▸ WORK ORDER:
Your answer should consist only of the lines below from the one with "With HSE06, we obtain for La2Ni3P4" through the one with "Calculations on a Cd-on-Mn", copied exactly.

▸ RECORD EXCERPTS:
According to r2SCAN+rVV10, the reaction Nb-O + H2O → Nb-OH + H-O of one molecule with one Nb-O bond in amorphous Nb2O5 network (single site chosen for a low-energy TS and product: bond length 1.86 Å, Nb under attack bound to 5 O, departing O bound to 2 Nb with a bond angle of 110°) (remark: this method missed its lab check on reaction energies; a learned potential made the glass; other bonds change too; the search is unsure in glasses with a metal; the attacked bond doesn't fully break; counted from a lower form of the glass) has a G(products) − G(reactants) at 25 °C with each gas at 1 bar of -0.85 eV, a G(products) − G(reactants) at 400 °C with each gas at 1 bar of -0.24 eV and a G(products) − G(reactants) at 900 °C with each gas at 1 bar of 0.53 eV.
At the transition-state theory on optB88-vdW//r2SCAN+rVV10 level, the reaction Mo(CO)6 → Mo(CO)5* + CO* at a full inhibitor layer of CF3COOH (bound by CF3COOH → C2OF3* + O* + ½ H2; 3.4 per nm²) on bare W(110) (1.48 nm² cell, gas at 10 Pa) (remark: not checked against measurements; a higher saddle may lie on the way; the inhibitors move aside, over an unknown barrier; with estimated vibrations) shows a log10(forward TOF / s⁻¹) at 250 °C, without the back reaction of -1.7.
At the rev-vdW-DF2 level, the reaction Rh(acac)3(g) + 3/2 CH3CH2OH(g) → Rh(s) + 3 Hacac(g) + 3/2 CH3CHO(g) (Hacac: acetylacetone (enol), acac: acetylacetonate) (remark: this method missed its lab check, putting depositions too far uphill) shows an electronic contribution to the reaction energy of 0.50 eV, a reaction Gibbs energy at 200 °C with all gaseous species at partial pressures of 1 bar of -1.58 eV, a reaction Gibbs energy at 300 °C with all gaseous species at partial pressures of 1 bar of -1.96 eV and a reaction Gibbs energy at 400 °C with all gaseous species at partial pressures of 1 bar of -2.32 eV.
According to PBEsol with a finer k-mesh on r2SCAN+rVV10 geometries, a short-circuited Pd(001)/PbTiO3(001)/Pd(001) capacitor with a tetragonal P4mm film (16 cation planes thick, ending in TiO2 below and PbO above, fcc Pd strained to fit the film, abrupt single-domain model, at the bottom electrode) (remark: the same calculation in r2SCAN+rVV10 missed its lab check; carriers spilled into the film in r2SCAN+rVV10, so barriers and fields reflect a pinned band edge, not the interface; includes any change in the interface's bonding) has a change in electron Schottky barrier height on polarization reversal (P away from minus toward the electrode) of 1.06 eV.
At the ωB97M-V//ωB97X-D3(BJ) level, the gas-phase dissociation TeMe⁺ → Te⁺ + CH3 (remark: not checked against measurements) shows a ΔE of dissociation at 0 K of 2.89 eV.
According to HSE06 on r2SCAN geometries, a Zn atom (bonded to 4 O; 3.92 Å from the defect) at an O vacancy (charge 0; the missing O was bonded to 1 In and 3 Zn; nearest metals In at 1.6 Å, Zn at 1.8 Å, Zn at 2.2 Å, Zn at 2.6 Å and In at 3.2 Å) in amorphous InGaZnO4 (remark: such values missed their lab check; a learned potential made the glass) has a ⁶⁷Zn quadrupolar coupling constant C_Q of 24.6 MHz.
According to ωB97M-V//PBE0-D3(BJ), the gas-phase reaction Zr(OtBu)4 + HF → ZrF(OtBu)3 + tBuOH (remark: not checked against measurements; the saddle lies below the separated products; the reactants first form a complex; the barrier from the reactants' complex may be much higher) has a one-step enthalpic barrier at 298 K, measured from the isolated reactants of -49.0 kJ/mol, a ΔG‡ (298 K, 1 bar), one step, relative to separated reactants of 5 kJ/mol, a ΔG‡ (500 K, 1 bar), one step, relative to separated reactants of 43 kJ/mol and a ΔG‡ (700 K, 1 bar), one step, relative to separated reactants of 81 kJ/mol.
According to rev-vdW-DF2//r2SCAN+rVV10, the reaction O-H* + Mo(C6H6)2 → O-Mo(C6H6)(C6H6·H)* at a full inhibitor layer of acetic acid (bound by AcOH + OH* → C2H3O2* + H2O; 3.4 per nm²), less one molecule per cell, on amorphous SiO2 surface with an OH density of 4.1 nm⁻² (in-plane cell area 1.45 nm²) (remark: not checked against measurements; a spectator ligand has slipped on or left its metal; a structure isn't fully relaxed; one patch of a glass that a learned potential made; the slab has a lower form) has a reaction energy from the separated reactants to the adsorbed products of 0.51 eV.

Simulation summary

At the DFT-PBEsol level, BaSiTe3 (space group P-1, no. 2) shows a bulk modulus of 17 GPa.
At the HISS level, HfMgNa2Te4 (space group P2/m, no. 10) (remark: doubtful) shows an average electron effective mass of 0.39 m₀.
According to DFT-HSE06, Al6Fe3HfTi2 (space group Imm2, no. 44) has a ΔHf of -0.04 eV/atom.
At the SevenNet-0 (machine-learned potential) level, CuS2Sc (space group I-42d, no. 122) shows a mean atomic volume of 21.4 A^3/atom. In the lab, CuS2Sc (P3m1) shows a volume of 18.40 Å³/atom (diffraction).
According to DFT-PBEsol, ilmenite-type O3SiZn (space group R-3, no. 148) has a lowest zone-center optical phonon frequency (negative if imaginary) of 141.2 cm⁻¹.
According to MVS, CdMgTe4Zn2 (space group P3m1, no. 156) has a calculated VBM–CBM gap of 2.39 eV.
According to DFT-PBEsol, Cd2O7P2 (space group C2/m, no. 12) has a vt (polycrystal) of 2.931 km/s and a ΘD (elastic) of 422.8 K.
At the DFT (LDA) level, BiMgO3 (space group R-3, no. 148) (biaxial ε∥ = +2%, (10-10) plane) shows a total energy per atom referenced to zero strain of 7.247 meV/atom and a mean in-plane stress σ∥ (positive = tensile) of 4.270 GPa.
According to PBEsol+DMFT, Ge2NiSiSr (space group Fmm2, no. 42) has a largest long-lived d-shell local moment in the paramagnetic state of 0.026 μ_B, a largest instantaneous d-shell moment m_inst of 0.967 μ_B and a mass enhancement factor of 1.070.
According to LAK, BaBi2O2SrTe3 (space group Cm, no. 8) (remark: doubtful: it includes the strain energy of another functional's geometry) has a ΔHf of -1.48 eV/atom.
At the LAK level, In2Al2AsP3 (space group P3m1) shows a mean atomic volume of 24.3 A^3/atom.
At the DFT (LDA) level, KSSeTl (space group Ima2, no. 46) (uniaxial [010] strain of +2.25%, laterally clamped) shows a calculated VBM–CBM gap of 1.13 eV.
According to DFT-PBEsol, Mo2Ti (space group Cmmm, no. 65) has a DOS within ~0.2 eV of EF of 1.098 states/eV per atom, a G_Hill of 52.40 GPa, a polycrystalline Young's modulus (Hill) of 145.3 GPa, a Poisson's ratio (Hill) of 0.387, a polycrystalline P-wave velocity of 5.712 km/s and a vt (polycrystal) of 2.455 km/s.
According to DFT-r2SCAN, AgCuGeS2Te (space group Cm, no. 8) ((010)-plane biaxial strain: +3%, cell clamped out of plane) has a lowest zone-center optical phonon frequency (negative if imaginary) of 40.09 cm⁻¹.
At the r²SCAN+rVV10 level, CMo2 (space group P-3m1) (+0.75% biaxial strain in the (10-10) plane) shows a DOS within ~0.2 eV of EF of 0.473 states/eV per atom, a mean Fermi velocity ⟨vF⟩ of 6.448 10⁵ m/s, a total energy per atom referenced to zero strain of 2.456 meV/atom and a mean in-plane stress σ∥ (positive = tensile) of 4.244 GPa.
At the DFT-HSE06 level, CNTi2 (space group Pmma, no. 51) (remark: doubtful: it includes the strain energy of another functional's geometry) shows a ΔHf of -1.25 eV/atom.
According to DFT-r2SCAN, CsCu2F3 (space group Immm, no. 71) has an average electron effective mass of 0.62 m₀.
At the DFT-r2SCAN level, GaAlAs2 (space group P3m1) (+1.5% biaxial strain in the (0001) plane) (remark: doubtful: two programs disagree under PBEsol) shows a c-axis lattice thermal conductivity at 300 K of 34.09 W/(m·K). Measurements on unstrained Al0.5Ga0.5As (alloy, F-43m) find a thermal conductivity of 11 W/(m K) (alloy).
At the DFT-HSE06 level, AlBaSr2 (space group P4mm, no. 99) shows a bulk modulus of 16 GPa.
At the DFT-PBEsol level, Ag2Na2S4Th (space group C2/m, no. 12) shows a lowest zone-center optical phonon frequency (negative if imaginary) of 44.90 cm⁻¹, a mean clamped-ion dielectric constant of 6.113 and a polarization-averaged long-wavelength refractive index of 2.472.
At the PET-OMat-S (machine-learned potential) level, AgBaSn (space group P4/nmm, no. 129) shows a lowest zone-center optical phonon frequency (negative if imaginary) of 31.98 cm⁻¹.
According to DFT-PBEsol, AlAuGa4Sb6 (space group P3m1, no. 156) (remark: without LO-TO splitting) has a highest-frequency Γ mode without LO–TO splitting of 310 cm⁻¹.
At the DFT-PBEsol level, Ag2AsGaO4 (space group P-3m1, no. 164) shows a bulk modulus of 134 GPa.
At the DFT-PBEsol level, Ta2TiIr (space group Fm-3m) shows a lowest zone-center optical phonon frequency (negative if imaginary) of 152.6 cm⁻¹.
According to AM05, AuNi2PtSi2 (space group P3m1, no. 156) has a mean atomic volume of 13.6 A^3/atom.
According to DFT-r2SCAN, GePb4S4Se (space group R3m, no. 160) (with the lattice vectors of Pb4SnS4Se) (remark: without LO-TO splitting) has a highest-frequency Γ mode without LO–TO splitting of 232 cm⁻¹.
According to r²SCAN+rVV10, As2GeTe4 (space group R-3m, no. 166) ((0001)-plane biaxial strain: +2.4%, cell clamped out of plane) has a total energy per atom referenced to zero strain of 11.51 meV/atom and a mean in-plane stress σ∥ (positive = tensile) of 2.619 GPa.
According to HSE06+BSE, GeLu2MgO6 (space group R3, no. 146) (biaxial ε∥ = +2.4%, (0001) plane) has a n at 589 nm including e–h interaction of 2.072.
According to PET-MAD-S 1.6 (machine-learned potential), Sr3CaPt6Zn2 (space group R3m) has a vt (polycrystal) of 2.086 km/s and a ΘD (elastic) of 257.4 K.
According to DFT-PBEsol, CrSb8W3 (space group P422, no. 89) (remark: not the ground state) has a ΔHf of 0.23 eV/atom.
At the DFT-PBEsol level, YInOSe2 (space group P4/nmm) shows a calculated minimum direct energy gap of 0.733 eV.
At the DFT-r2SCAN level, MoTa3 (space group P4/nmm, no. 129) shows a lattice parameter a of 3.248 angstrom, a lattice parameter c of 13.15 angstrom, a D_calc of 15.30 g/cm^3 and an average nearest-neighbour interatomic distance of 2.792 angstrom.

{"compound": "cesium hexafluorotantalate", "space_group": "R-3", "system": "gap: HSE06, wavelength: 589, thickness: 500", "method": "r²SCAN with independent particles and HSE06's gap, at 589 nm", "sub-direct-gap refractive index n(589 nm)": 1.50, "birefringence Δn at 589 nm for a photon energy below the direct gap": 0.012}
{"compound": "potassium barium bromide K2BaBr4", "space_group": "I-42d", "method": "the Bethe-Salpeter equation (on r²SCAN's bands)", "BSE-calculated electron–hole binding energy of the lowest-lying spin-singlet exciton [eV]": 0.912, "energy separation from S1 to the first bright excitonic state [meV]": 70, "splitting between the lowest singlet and the first non-dark singlet [meV]": 0.000, "energy of the lowest singlet exciton relative to the lowest triplet [meV]": 109.3}
{"compound": "KGe5P7", "space_group": "Pmc21", "method": "r²SCAN+rVV10", "enthalpy of formation [eV per atom]": -0.14}
{"compound": "rubidium yttrium telluride RbYTe2", "space_group": "P63/mmc", "method": "r²SCAN+rVV10", "lattice contribution to the thermal conductivity along the least conducting axis at 300 K, calculated by solving the BTE with the r²SCAN functional [W m⁻¹ K⁻¹]": 1.97, "fractional contribution of intermode tunnelling to κph at T = 300 K from the phonon Boltzmann equation in r2SCAN [%]": 3, "average phonon linewidth-to-frequency ratio at 300 K from the Boltzmann transport equation with r2SCAN [%]": 1.4, "ratio of κL in the most conductive direction to that in the least conductive at 300 K (Boltzmann transport, r²SCAN)": 1.57, "r2SCAN BTE mean free path Λ50 at 50% thermal conductivity accumulation at 300 K [nm]": 15.7, "average LTC at 300 K excluding isotope scattering, from r2SCAN Boltzmann transport calculations [W m⁻¹ K⁻¹]": 2.75}
{"compound": "CaTiF6", "space_group": "R-3", "method": "r2SCAN", "net magnetization [μB per atom]": 0.00}
{"compound": "SrGaZrN3", "space_group": "R3m", "method": "r²SCAN+rVV10", "volume [Å³/atom]": 13.5}
{"compound": "cubic perovskite cesium magnesium fluoride", "method": "r²SCAN+rVV10", "density ρ [g/cm³]": 4.90, "energy above the convex hull of competing phases [meV/atom]": 36, "E_coh per atom [eV per atom]": 4.57}
{"compound": "scandium molybdenum carbide ScMo3C4", "space_group": "P-3m1", "method": "PBE", "volume [Å³/atom]": 10.7}
{"compound": "titanium nitride", "space_group": "P63/mmc", "method": "r2SCAN", "density ρ [g/cm³]": 5.37, "energy above the convex hull of competing phases [meV/atom]": 57, "E_coh per atom [eV per atom]": 6.62, "DOS at the Fermi level [per eV per atom]": 0.41, "experiment": "TiN (Fm-3m): density 5.3 g/cm³; TiN (rock-salt, Fm-3m): cohesive energy 6.7 eV per atom"}
{"compound": "TiTe3", "space_group": "P21/m", "system": "no spin", "method": "r²SCAN+rVV10", "density ρ [g/cm³]": 6.56, "E_coh per atom [eV per atom]": 3.69, "DOS at the Fermi level [per eV per atom]": 0.338}
{"compound": "sodium aluminum sulfide NaAlS2", "space_group": "Cc", "method": "r2SCAN", "high-frequency relative permittivity": 3.90}
{"compound": "magnesium palladium phosphide Mg2PdP", "space_group": "Fm-3m", "method": "r2SCAN", "enthalpy of formation [eV per atom]": -0.42}
{"compound": "Li2ZrS3", "space_group": "C2/c", "method": "r2SCAN", "static εr": 36.8}
{"compound": "CdSnTeO6", "space_group": "R3", "method": "HSE06", "theoretical bandgap [eV]": 3.34}
{"compound": "TaAs", "space_group": "P-6m2", "method": "r2SCAN", "enthalpy of formation [eV per atom]": -0.64}
{"compound": "bismuth phosphate", "space_group": "C2", "system": "start: r²SCAN", "method": "GW (G0W0 from r²SCAN)", "theoretical bandgap [eV]": 5.91, "experiment": "BiPO4 (phase not stated): band gap 3.85 eV"}
{"compound": "Na3Hg", "space_group": "P63/mmc", "method": "r²SCAN+rVV10", "volume [Å³/atom]": 29.4}
{"compound": "calcium thallium nitride Ca3TlN", "space_group": "Pm-3m", "method": "phonons alone in r²SCAN, at 300 K", "electron λ_mfp (300 K, r2SCAN) [nm]": 5.8}
{"compound": "lithium copper indium sulfide LiCuIn2S4", "space_group": "I-4", "method": "r²SCAN's bands fitted to HSE06's (with spin-orbit coupling)", "HSE06 band gap of the underlying bands, including spin–orbit coupling [eV]": 2.06}
{"compound": "potassium lanthanum sulfide", "space_group": "R-3m", "method": "HSE06", "theoretical minimum vertical gap between the valence and conduction bands [eV]": 3.79}
{"compound": "Cs2BrClF8", "space_group": "Immm", "method": "r2SCAN", "density ρ [g/cm³]": 3.86, "energy above the convex hull of competing phases [meV/atom]": 23, "E_coh per atom [eV per atom]": 2.57}
{"compound": "magnesium osmium boride MgOsB4", "space_group": "Cmmm", "method": "r2SCAN", "volume [Å³/atom]": 9.5}
{"compound": "calcium imide", "space_group": "Pnma", "method": "evGW0", "theoretical bandgap [eV]": 4.39}
{"compound": "lithium nickel cobalt oxide Li2NiCoO4", "space_group": "P2/m", "method": "derived from r²SCAN+U and from harmonic phonons (PBEsol)", "harmonic volumetric lattice heat capacity CV/V at 298 K (PBEsol) [MJ/(m³·K)]": 3.82}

First-principles data

With HISS, we obtain for Cu2Sn (P4/nmm) (remark: doubtful) a D(E) averaged from about 0.4 eV below to about 0.4 eV above EF of 0.248 states/eV per atom.

Calculations on TaIr4Al5 (P4/mmm) with MS-B86bl yield a D(E) averaged from about 0.4 eV below to about 0.4 eV above EF of 0.264 states/eV per atom.

With r2SCAN, we obtain for a Pb-on-Ti substitution in TiAl3N4 (I4/mmm) (20% Pb) a D(E) averaged from about 0.4 eV below to about 0.4 eV above EF of 0.266 states/eV per atom.

With WC, we obtain for Mn3FeAl4 (P4/mmm) a D(E) averaged from about 0.4 eV below to about 0.4 eV above EF of 0.833 states/eV per atom, a spin polarization P close to the Fermi level of -40.57 % and a maximum spin magnetic moment on a single atom of 2.030 μ_B.

Calculations on PtCu3Zn4 (Pmma) with SG4 yield a D(E) averaged from about 0.4 eV below to about 0.4 eV above EF of 0.297 states/eV per atom.

Calculations on a neutral Y vacancy in YRh2NiSi2 (Imma) (36-atom cell) with r2SCAN yield a D(E) averaged from about 0.4 eV below to about 0.4 eV above EF of 0.340 states/eV per atom.

With WC, we obtain for a neutral Hf-on-Mn antisite in Hf4Mn (I4/m) (25-atom cell) a D(E) averaged from about 0.4 eV below to about 0.4 eV above EF of 1.065 states/eV per atom.

With r2SCAN, we obtain for a Sn-on-In substitution in Cu5In (P-62m) (1 in 6) a D(E) averaged from about 0.4 eV below to about 0.4 eV above EF of 0.289 states/eV per atom.

With PBEsol, we obtain for a neutral Ag vacancy (site 1 of 2) in RbAgBr3 (I4/m) (30-atom cell) a D(E) averaged from about 0.4 eV below to about 0.4 eV above EF of 0.361 states/eV per atom.

Calculations on Hg substituting for Ga in Mg3Ru3Ga2B (P31m) (1 in 6) with BEEF-vdW yield a D(E) averaged from about 0.4 eV below to about 0.4 eV above EF of 0.620 states/eV per atom.

Calculations on Pt3Ir2Al (Cmmm) with LDA yield a D(E) averaged from about 0.4 eV below to about 0.4 eV above EF of 1.020 states/eV per atom.

With HSE06, we obtain for La2Ni3P4 (P-4m2) a D(E) averaged from about 0.4 eV below to about 0.4 eV above EF of 0.277 states/eV per atom.

With HSE06, we obtain for a W-on-Hf substitution (site 4 of 5) in Hf7TiC2N2 (Pmm2) (1 in 21) a D(E) averaged from about 0.4 eV below to about 0.4 eV above EF of 0.345 states/eV per atom.

With HSE12, we obtain for a F-on-N substitution (site 3 of 8) in Cr2WMoN4 (P3m1) (4.17% F) a D(E) averaged from about 0.4 eV below to about 0.4 eV above EF of 0.251 states/eV per atom.

With rVV10, we obtain for CrPt12Pd3 (P4/mmm) a D(E) averaged from about 0.4 eV below to about 0.4 eV above EF of 1.413 states/eV per atom, a spin polarization P close to the Fermi level of 13.51 % and a maximum spin magnetic moment on a single atom of 2.389 μ_B.

Calculations on a Cd-on-Mn substitution (site 1 of 2) in Ti3Mn2 (P4/mmm) (1 in 16) with BEEF-vdW yield a D(E) averaged from about 0.4 eV below to about 0.4 eV above EF of 1.166 states/eV per atom, a spin polarization P close to the Fermi level of -16.99 %, a net spin magnetisation per cell of 3.535 μ_B and a maximum spin magnetic moment on a single atom of 0.741 μ_B.

With WC, we obtain for HfZrAg2 (P4mm) a D(E) averaged from about 0.4 eV below to about 0.4 eV above EF of 0.536 states/eV per atom.

Calculations on a Cd-on-Cu substitution in CuSbF6 (P-31c) (1 in 6) with PBEsol yield a D(E) averaged from about 0.4 eV below to about 0.4 eV above EF of 0.208 states/eV per atom.

Calculations on a Sr-on-Ag substitution in L12 Ag3In (1 in 24) with PBEsol yield a D(E) averaged from about 0.4 eV below to about 0.4 eV above EF of 0.330 states/eV per atom.

With PBEsol, we obtain for EuPt4In (F-43m) a D(E) averaged from about 0.4 eV below to about 0.4 eV above EF of 1.531 states/eV per atom, a spin polarization P close to the Fermi level of 74.48 % and a maximum spin magnetic moment on a single atom of 6.609 μ_B.

With r2SCAN+SOC, we obtain for an In-on-Mg substitution (13-fold site) in Mg4Pd5Bi4 (R3m) (6.25% In) a D(E) averaged from about 0.4 eV below to about 0.4 eV above EF of 0.345 states/eV per atom.

Calculations on an Al-on-Zn substitution in BaPtZn (P6_3/mmc) (1 in 12) with PBEsol yield a D(E) averaged from about 0.4 eV below to about 0.4 eV above EF of 0.471 states/eV per atom.

With r2SCAN+rVV10, we obtain for α-TiCr2 a D(E) averaged from about 0.4 eV below to about 0.4 eV above EF of 0.598 states/eV per atom.

Calculations on an Ag-on-Pt substitution (next to 2 In and 10 Pt) in Pt5In (P-62m) (1 in 30) with HSE06 yield a D(E) averaged from about 0.4 eV below to about 0.4 eV above EF of 0.692 states/eV per atom.

Calculations on neutral antisite Lu on the Al sublattice in LuAlSi (Cmcm) (36-atom cell) with r2SCAN+SOC yield a D(E) averaged from about 0.4 eV below to about 0.4 eV above EF of 0.315 states/eV per atom.

With BEEF-vdW, we obtain for a Pb-on-Al substitution in CoAl2 (P4/mmm) (1 in 16) a D(E) averaged from about 0.4 eV below to about 0.4 eV above EF of 0.491 states/eV per atom.

With vdW-DF3-opt1, we obtain for a neutral S vacancy (site 3 of 3) in Y8P3S4 (C2/m) (30-atom cell) a D(E) averaged from about 0.4 eV below to about 0.4 eV above EF of 0.431 states/eV per atom.

Calculations on Ge substituting for Bi in NaBi2 (Fd-3m) (1 in 16) with PBEsol (remark: doubtful) yield a D(E) averaged from about 0.4 eV below to about 0.4 eV above EF of 0.284 states/eV per atom.

With HSE06, we obtain for MgCdAgCu (F222) a D(E) averaged from about 0.4 eV below to about 0.4 eV above EF of 0.247 states/eV per atom.

Calculations on Ge2MnSe4 (R-3m) with rVV10 yield a D(E) averaged from about 0.4 eV below to about 0.4 eV above EF of 0.485 states/eV per atom, a spin polarization P close to the Fermi level of -4.14 % and a maximum spin magnetic moment on a single atom of 3.086 μ_B.

With r2SCAN+SOC, we obtain for neutral antisite Mo on the P sublattice (site 3 of 6) in WMo3P6As2 (Cm) (36-atom cell) a D(E) averaged from about 0.4 eV below to about 0.4 eV above EF of 0.238 states/eV per atom.

With LDA, we obtain for ZrIn6 (Fm-3m) a D(E) averaged from about 0.4 eV below to about 0.4 eV above EF of 0.525 states/eV per atom.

▸ RESPONSE FOR THIS EXERCISE:
With HSE06, we obtain for La2Ni3P4 (P-4m2) a D(E) averaged from about 0.4 eV below to about 0.4 eV above EF of 0.277 states/eV per atom.

With HSE06, we obtain for a W-on-Hf substitution (site 4 of 5) in Hf7TiC2N2 (Pmm2) (1 in 21) a D(E) averaged from about 0.4 eV below to about 0.4 eV above EF of 0.345 states/eV per atom.

With HSE12, we obtain for a F-on-N substitution (site 3 of 8) in Cr2WMoN4 (P3m1) (4.17% F) a D(E) averaged from about 0.4 eV below to about 0.4 eV above EF of 0.251 states/eV per atom.

With rVV10, we obtain for CrPt12Pd3 (P4/mmm) a D(E) averaged from about 0.4 eV below to about 0.4 eV above EF of 1.413 states/eV per atom, a spin polarization P close to the Fermi level of 13.51 % and a maximum spin magnetic moment on a single atom of 2.389 μ_B.

Calculations on a Cd-on-Mn substitution (site 1 of 2) in Ti3Mn2 (P4/mmm) (1 in 16) with BEEF-vdW yield a D(E) averaged from about 0.4 eV below to about 0.4 eV above EF of 1.166 states/eV per atom, a spin polarization P close to the Fermi level of -16.99 %, a net spin magnetisation per cell of 3.535 μ_B and a maximum spin magnetic moment on a single atom of 0.741 μ_B.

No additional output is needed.